As originally built they were fitted with full width 'Beclawat' lowering windows, these were replaced by more conventional fixed lights and sliding ventilators of a shallow pattern in 1938.
The centenary special edition of the GWR Magazine notes, in a review of how passenger comfort has improved over the previous 100 years, that 'to celebrate the Company's centenary two new corridor trains have been constructed at Swindon and put into service on the “Cornish Riviera Limited Expresses”. They mark a distinct departure from previous practice as the vehicles are fitted with two end doors only on each side, with spacious vestibules. This has enabled large drop windows to be fitted to each compartment. Spring fitted cushions and fluted seat backs enhance the seats and make the contrast with the conditions of third class travel of even much less than a century ago, well-nigh unbelievable.'
After the war the centenary coaches were no longer restricted to 'The Limited' but could be seen on most main line services including Newbury Race Specials.
The restaurant cars could seat 24 first class passengers and also accommodated the kitchen and pantry which serviced them and the 64 third class passengers seated in the adjacent vehicles. The restaurant cars were completely updated internally by Hamptons in 1947.
No. 9635 was one of two kitchen first restaurant cars included in the special trains and is the only centenary vehicle to survive into preservation.

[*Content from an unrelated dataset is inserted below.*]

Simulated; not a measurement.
{"material": "amorphous SiO₂/largely crystalline HfO₂ with an oxide layer of 50% La and 50% Na, at 10.9×10¹⁴ cations/cm²", "family": "thinner and thicker dipole layers between amorphous silica and largely crystalline hafnia", "design": {"dopant": "Na", "codopant": "La", "share": 50, "cations": 12}, "added_cations_1e14_per_cm2": {"La": 5.44, "Na": 5.44}, "method": "Learned potentials made this structure. NEP89 quenched the two films, and PET-MAD relaxed them, and then, with every mass set to 25 u, melted the middle of the stack at 5000 K, held it at 3200 K for 4.5 ps, cooled it to 1400 K in 9 ps and then to 100 K, and relaxed it. r²SCAN at 500 eV (PAW, Γ point, dipole correction) then relaxed it for up to 12 steps, towards 0.12 eV/Å. Atoms tagged 0 stayed where the potentials put them, and those tagged 2 moved as one body. The undoped stacks' and crystalline oxides' values were calculated beforehand in the DFT code, with the same PAW files. A threshold shift is the vacuum step of a blank, which is the same stack with a layer of HfO₂, less this stack's. The blank's layer has as many cations as this one. What HSE06 adds to the blank is taken from a blank with eight. No cell was tested for whether bonds still join the silica to the hafnia.", "check_against_measurements": "At this dose the method failed its check. With La, Al and Y, mean shifts from the blank were 0.37 V off, where predicting no shift gives 0.29, though the three came out in the measured order. From the stack with no layer, which wasn't the check's zero, they were 0.20 V off. The measured values were interpolated or scaled from other doses, and the other elements and quantities are unchecked at this one. Measured with La alone, in other stacks: −55 mV for each 10¹⁴/cm² (Suarez-Segovia et al., IEEE Electron Device Letters), and −0.35 V from a cap of unknown dose (Sato et al., VLSI Symposium 2008). No measured shift was compared for Na.", "limits": "There is no silicon channel, gate metal or fixed charge, and the layer was put at the interface by hand. The potentials have no explicit long-range electrostatics. PET-MAD's energies favour large dipoles more than r²SCAN's do, so it probably exaggerates differences between layers. The slab's free faces can set its gap. The melt's height is fixed by an assumed volume for each oxide, which the added thickness mostly repeats.", "note": "This is one small glass. Its step scatters from glass to glass by 0.6 to 1.2 V, depending on the layer, so only the mean of many is a prediction. A state's shares are as the DFT code divides it among the atoms, and another division would give other shares.", "zero_of_the_shifts": "The blank only adds HfO₂ to HfO₂, which should shift nothing, yet its vacuum step lies 0.41 ± 0.05 V from that of the stack with no layer, for an unknown cause. So the zero of these shifts is unsure by about that much, and those from the blank were mostly more negative than the measured ones.", "threshold_shift_of_all_cells_V": {"mean": -1.613, "standard_error": 0.081, "cells": 126, "mean_from_the_stack_with_no_layer": -1.198}, "r2SCAN": {"vacuum_step_hafnia_less_silica_eV": 0.288, "slab_gap_eV": 3.835, "highest_filled_state_shares": {"O": 0.94, "Si": 0.0, "Hf": 0.04, "La": 0.02, "Na": 0.0}, "lowest_empty_state_shares": {"O": 0.68, "Si": 0.23, "Hf": 0.0, "La": 0.01, "Na": 0.08}, "threshold_shift_V": -1.336, "largest_force_left_eV_per_angstrom": 0.082, "dopants": {"La": {"effective_coordination_number": 5.38, "oxygen_bond_angstrom": 2.449, "share_of_its_oxygens_on_Si": 0.38, "share_of_its_oxygens_on_Hf": 0.54}, "Na": {"effective_coordination_number": 3.79, "oxygen_bond_angstrom": 2.351, "share_of_its_oxygens_on_Si": 0.73, "share_of_its_oxygens_on_Hf": 0.19}}, "Si_O_Si_bridges": 43, "oxygens_on_one_Si": 10, "O_O_bonds": 0}, "structure_from_the_learned_potentials": {"cell_angstrom": [10.5, 10.5, 30.0], "elements": "O O Si O O Si O O O O Si Si O Si O O Si Si Si O Si O O O Si Si O O O O Si Si O O O O Si O O O O O Si O Si Si O Si O O O O Si O O O O O O O O Si O Si Si Si O O Si O O O O O Hf O O O O O O Hf Hf Hf Hf O Hf Hf O O O O O O O Hf O Hf O O O O O O Hf O Hf Hf O O Hf O Hf O O O O O Hf Hf Hf O O Hf O O O Hf O O O Hf Hf O O Hf O O O O Hf Hf O O La O O La O O Na O Na O La O Na O La O O Na Na Na La La O O", "tags": "100111001101111001110010100101000110100000010100001100010110011111110101211221212111122111112222212112211222112221221111111122221112212212112222111111111111111111111111", "positions_angstrom": [[1.408, 5.883, 11.472], [4.109, 6.675, 7.44], [1.584, 4.051, 7.963], [0.22, 3.633, 13.677], [9.191, 5.538, 11.32], [2.426, 4.702, 10.99], [2.352, 7.379, 5.686], [8.678, 5.124, 7.58], [5.05, 2.828, 9.466], [8.743, 3.501, 9.668], [1.629, 8.667, 6.407], [10.429, 6.33, 12.106], [7.04, 0.372, 12.22], [2.218, 0.739, 11.508], [8.609, 3.133, 12.229], [1.655, 8.47, 8.033], [7.398, 9.168, 8.496], [6.427, 9.975, 11.073], [3.168, 9.592, 13.772], [7.046, 8.12, 13.907], [3.836, 0.393, 6.264], [2.869, 3.189, 7.495], [5.721, 8.607, 11.605], [0.127, 3.354, 7.798], [5.632, 7.919, 13.147], [7.943, 5.652, 6.216], [7.91, 9.407, 5.396], [1.17, 1.77, 12.177], [6.96, 10.434, 7.576], [1.328, 9.932, 11.118], [5.672, 6.67, 7.859], [6.789, 10.482, 5.955], [5.194, 10.15, 5.714], [2.988, 1.318, 10.212], [5.324, 0.208, 10.067], [5.534, 3.272, 6.621], [0.732, 9.026, 12.406], [0.074, 8.82, 5.919], [6.182, 8.06, 8.555], [6.534, 6.389, 6.528], [7.602, 4.289, 5.343], [2.514, 9.981, 6.013], [3.943, 3.288, 6.265], [8.33, 4.479, 14.527], [9.007, 8.393, 6.122], [9.122, 3.298, 13.801], [3.984, 0.674, 7.87], [2.973, 6.073, 6.434], [8.116, 2.613, 7.246], [3.692, 1.853, 5.511], [2.573, 3.835, 12.371], [1.756, 4.17, 9.601], [9.042, 3.619, 8.094], [3.614, 4.779, 5.611], [7.008, 1.477, 5.31], [3.995, 5.011, 10.595], [8.846, 6.849, 5.569], [4.922, 6.524, 13.195], [2.311, 2.334, 14.647], [8.65, 8.45, 7.72], [5.913, 5.393, 8.827], [4.38, 1.328, 9.352], [3.27, 0.304, 12.672], [1.615, 2.887, 13.332], [8.281, 4.2, 11.064], [5.371, 4.376, 9.988], [10.409, 7.893, 11.546], [6.646, 4.374, 11.024], [7.038, 2.917, 6.08], [7.682, 9.596, 10.013], [1.665, 5.462, 7.185], [8.881, 1.858, 14.511], [0.453, 5.998, 24.683], [4.612, 9.806, 17.108], [2.752, 4.157, 20.442], [8.093, 7.739, 22.674], [5.373, 0.744, 22.87], [9.688, 5.802, 17.09], [8.137, 2.487, 24.629], [4.042, 9.542, 20.975], [0.448, 2.498, 24.688], [5.223, 9.634, 19.224], [2.715, 7.851, 20.598], [10.207, 5.971, 18.999], [2.964, 8.611, 16.973], [0.446, 9.501, 24.69], [6.845, 4.239, 24.256], [7.759, 7.763, 20.47], [9.267, 9.468, 21.047], [10.186, 2.376, 17.228], [3.688, 8.133, 18.851], [6.702, 5.987, 20.381], [8.093, 4.236, 22.671], [8.137, 9.484, 24.635], [5.372, 4.244, 22.866], [1.595, 7.749, 24.26], [0.122, 0.746, 22.872], [2.586, 0.804, 20.542], [2.843, 7.755, 22.674], [4.039, 2.515, 21.067], [0.996, 9.134, 17.395], [8.093, 0.736, 22.676], [5.372, 7.747, 22.868], [9.298, 2.379, 20.964], [5.361, 2.459, 19.482], [0.12, 7.748, 22.874], [4.257, 2.494, 23.155], [6.844, 7.739, 24.259], [6.588, 3.873, 18.699], [3.467, 6.91, 16.324], [1.593, 0.749, 24.264], [8.142, 5.983, 24.629], [9.508, 2.493, 23.158], [3.95, 0.944, 19.015], [5.696, 2.492, 24.683], [2.888, 9.5, 24.634], [3.944, 3.875, 18.838], [9.128, 7.907, 18.956], [7.773, 4.294, 20.551], [0.124, 9.427, 19.322], [0.029, 2.444, 19.254], [1.528, 2.508, 20.756], [1.513, 9.548, 20.795], [7.936, 0.7, 20.57], [2.844, 4.247, 22.67], [2.894, 5.999, 24.624], [2.891, 2.502, 24.632], [9.51, 5.993, 23.157], [6.424, 8.07, 18.755], [6.85, 5.764, 16.456], [3.583, 6.004, 20.917], [9.506, 9.496, 23.161], [6.842, 0.739, 24.261], [6.507, 0.793, 18.932], [5.7, 5.992, 24.68], [4.26, 5.996, 23.152], [9.231, 5.991, 20.925], [0.122, 4.244, 22.872], [1.243, 0.77, 18.977], [1.131, 4.503, 19.291], [1.598, 4.246, 24.258], [4.256, 9.496, 23.159], [5.695, 9.492, 24.687], [2.843, 0.753, 22.677], [0.048, 0.433, 15.826], [9.117, 4.128, 19.072], [5.761, 1.783, 15.659], [8.711, 7.027, 15.364], [4.689, 9.084, 13.951], [1.105, 7.348, 19.567], [6.049, 4.993, 14.308], [6.751, 2.502, 20.924], [7.842, 9.586, 17.792], [2.144, 8.472, 13.118], [8.229, 3.78, 16.882], [10.332, 6.445, 13.675], [2.834, 6.342, 14.137], [8.673, 9.629, 15.815], [5.347, 6.03, 18.118], [2.617, 9.998, 15.243], [10.41, 9.897, 13.432], [9.299, 0.895, 12.009], [10.488, 7.947, 9.258], [3.442, 8.81, 9.225], [3.826, 1.478, 16.418], [6.998, 0.103, 14.577], [9.245, 0.515, 19.016], [6.716, 9.528, 20.76]]}, "structure_after_r2SCAN": {"cell_angstrom": [10.5, 10.5, 30.0], "elements": "O O Si O O Si O O O O Si Si O Si O O Si Si Si O Si O O O Si Si O O O O Si Si O O O O Si O O O O O Si O Si Si O Si O O O O Si O O O O O O O O Si O Si Si Si O O Si O O O O O Hf O O O O O O Hf Hf Hf Hf O Hf Hf O O O O O O O Hf O Hf O O O O O O Hf O Hf Hf O O Hf O Hf O O O O O Hf Hf Hf O O Hf O O O Hf O O O Hf Hf O O Hf O O O O Hf Hf O O La O O La O O Na O Na O La O Na O La O O Na Na Na La La O O", "tags": "100111001101111001110010100101000110100000010100001100010110011111110101211221212111122111112222212112211222112221221111111122221112212212112222111111111111111111111111", "positions_angstrom": [[1.417, 5.827, 11.482], [4.109, 6.675, 7.44], [1.584, 4.051, 7.963], [0.129, 3.618, 13.491], [9.183, 5.466, 11.302], [2.419, 4.651, 10.976], [2.352, 7.379, 5.686], [8.678, 5.124, 7.58], [5.054, 2.826, 9.439], [8.697, 3.482, 9.634], [1.629, 8.667, 6.407], [10.418, 6.282, 12.049], [6.921, 0.305, 12.226], [2.113, 0.722, 11.346], [8.546, 2.991, 12.093], [1.655, 8.47, 8.033], [7.398, 9.168, 8.496], [6.365, 9.942, 11.036], [3.102, 9.554, 13.569], [6.933, 7.997, 13.74], [3.836, 0.393, 6.264], [2.869, 3.189, 7.495], [5.649, 8.538, 11.43], [0.127, 3.354, 7.798], [5.527, 7.844, 12.97], [7.943, 5.652, 6.216], [7.91, 9.407, 5.396], [1.042, 1.744, 11.983], [6.96, 10.434, 7.576], [1.274, 9.887, 10.913], [5.672, 6.67, 7.859], [6.789, 10.482, 5.955], [5.194, 10.15, 5.714], [2.93, 1.353, 10.108], [5.289, 0.212, 10.043], [5.534, 3.272, 6.621], [0.702, 8.978, 12.229], [0.074, 8.82, 5.919], [6.182, 8.06, 8.555], [6.534, 6.389, 6.528], [7.602, 4.289, 5.343], [2.514, 9.981, 6.013], [3.943, 3.288, 6.265], [8.229, 4.453, 14.268], [9.007, 8.393, 6.122], [9.042, 3.231, 13.646], [3.984, 0.674, 7.87], [2.973, 6.073, 6.434], [8.116, 2.613, 7.246], [3.692, 1.853, 5.511], [2.549, 3.724, 12.312], [1.732, 4.158, 9.586], [9.042, 3.619, 8.094], [3.614, 4.779, 5.611], [7.008, 1.477, 5.31], [3.97, 4.977, 10.557], [8.846, 6.849, 5.569], [4.764, 6.477, 12.97], [2.09, 2.168, 14.509], [8.65, 8.45, 7.72], [5.913, 5.393, 8.827], [4.363, 1.338, 9.336], [3.177, 0.284, 12.492], [1.491, 2.803, 13.192], [8.247, 4.157, 11.034], [5.361, 4.369, 9.981], [10.382, 7.818, 11.411], [6.623, 4.376, 11.02], [7.038, 2.917, 6.08], [7.675, 9.616, 10.005], [1.665, 5.462, 7.185], [8.788, 1.828, 14.408], [0.395, 5.853, 24.328], [4.609, 9.705, 16.757], [2.714, 3.995, 20.079], [8.036, 7.594, 22.319], [5.315, 0.598, 22.514], [9.642, 5.627, 16.79], [8.08, 2.342, 24.274], [3.997, 9.392, 20.63], [0.39, 2.353, 24.333], [5.191, 9.492, 18.888], [2.674, 7.704, 20.252], [10.163, 5.819, 18.679], [2.927, 8.501, 16.655], [0.388, 9.355, 24.334], [6.788, 4.093, 23.901], [7.714, 7.622, 20.134], [9.219, 9.317, 20.691], [10.157, 2.3, 16.933], [3.651, 8.016, 18.508], [6.637, 5.871, 20.084], [8.036, 4.091, 22.316], [8.08, 9.339, 24.279], [5.315, 4.098, 22.511], [1.538, 7.604, 23.905], [0.065, 0.601, 22.517], [2.539, 0.652, 20.196], [2.785, 7.61, 22.318], [4.0, 2.376, 20.708], [0.945, 8.955, 17.076], [8.035, 0.59, 22.321], [5.315, 7.602, 22.513], [9.255, 2.221, 20.622], [5.343, 2.305, 19.147], [0.063, 7.603, 22.518], [4.2, 2.349, 22.8], [6.786, 7.594, 23.904], [6.513, 3.779, 18.419], [3.4, 6.805, 16.006], [1.536, 0.603, 23.908], [8.085, 5.838, 24.274], [9.451, 2.348, 22.802], [3.924, 0.778, 18.698], [5.639, 2.347, 24.328], [2.831, 9.355, 24.278], [3.854, 3.641, 18.438], [9.085, 7.752, 18.599], [7.7, 4.173, 20.225], [0.085, 9.268, 18.988], [-0.006, 2.33, 18.935], [1.489, 2.358, 20.412], [1.47, 9.406, 20.442], [7.907, 0.566, 20.227], [2.786, 4.101, 22.315], [2.836, 5.853, 24.269], [2.833, 2.356, 24.277], [9.453, 5.847, 22.802], [6.382, 7.926, 18.415], [6.762, 5.664, 16.21], [3.542, 5.847, 20.519], [9.449, 9.35, 22.805], [6.784, 0.593, 23.905], [6.492, 0.662, 18.592], [5.642, 5.847, 24.325], [4.203, 5.85, 22.796], [9.17, 5.858, 20.58], [0.065, 4.098, 22.517], [1.224, 0.638, 18.593], [1.088, 4.352, 18.951], [1.54, 4.101, 23.903], [4.198, 9.351, 22.804], [5.638, 9.346, 24.332], [2.786, 0.607, 22.322], [-0.002, 0.352, 15.649], [9.061, 3.982, 18.768], [5.649, 1.854, 15.578], [8.614, 6.985, 15.228], [4.622, 9.056, 13.745], [1.062, 7.191, 19.249], [5.965, 4.987, 14.096], [6.707, 2.356, 20.596], [7.816, 9.448, 17.569], [2.125, 8.419, 12.883], [8.12, 3.656, 16.594], [10.339, 6.476, 13.605], [2.654, 6.258, 13.911], [8.575, 9.552, 15.595], [5.244, 5.902, 17.833], [2.532, 9.938, 15.025], [10.403, 9.875, 13.236], [9.15, 0.782, 11.955], [10.436, 8.199, 9.235], [3.367, 8.732, 9.41], [3.677, 1.455, 16.272], [6.805, 0.023, 14.57], [9.222, 0.367, 18.663], [6.673, 9.396, 20.41]]}, "run_times": ["melt and quench of 2 cells with the learned potential PET-MAD, 64 runs (168 atoms): 3,001 to 10,819 s each on 4 vCPUs (AMD EPYC, Intel Xeon).", "r²SCAN relaxation, 126 runs (168 atoms): 140 to 1,086 s each on 16 vCPUs (AMD EPYC, Intel Xeon).", "HSE06 single point, 4 runs (168 atoms): 629 to 934 s each on 16 vCPUs (AMD EPYC, Intel Xeon)."]}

The carriage was purchased for preservation in 1963 and was moved to the Dowty Railway Preservation Society at Ashchurch in Gloucestershire - then under the same ownership was relocated to Toddington on the Gloucestershire and Warwickshire Railway. The Great Western Society bought the vehicle in 1989 and moved it to Didcot. The kitchen is virtually in its original condition apart from the substitution of an electric fan for the venturi extractor originally fitted and the conversion from oil-gas to propane cooking.
The vehicle is in a generally good condition, except for a leaking roof, and is as such a likely candidate for restoration to run with the super saloons to make a dining train at the railway centre, though it is unlikely that the kitchen will be used as it doesn't meet modern food hygiene standards.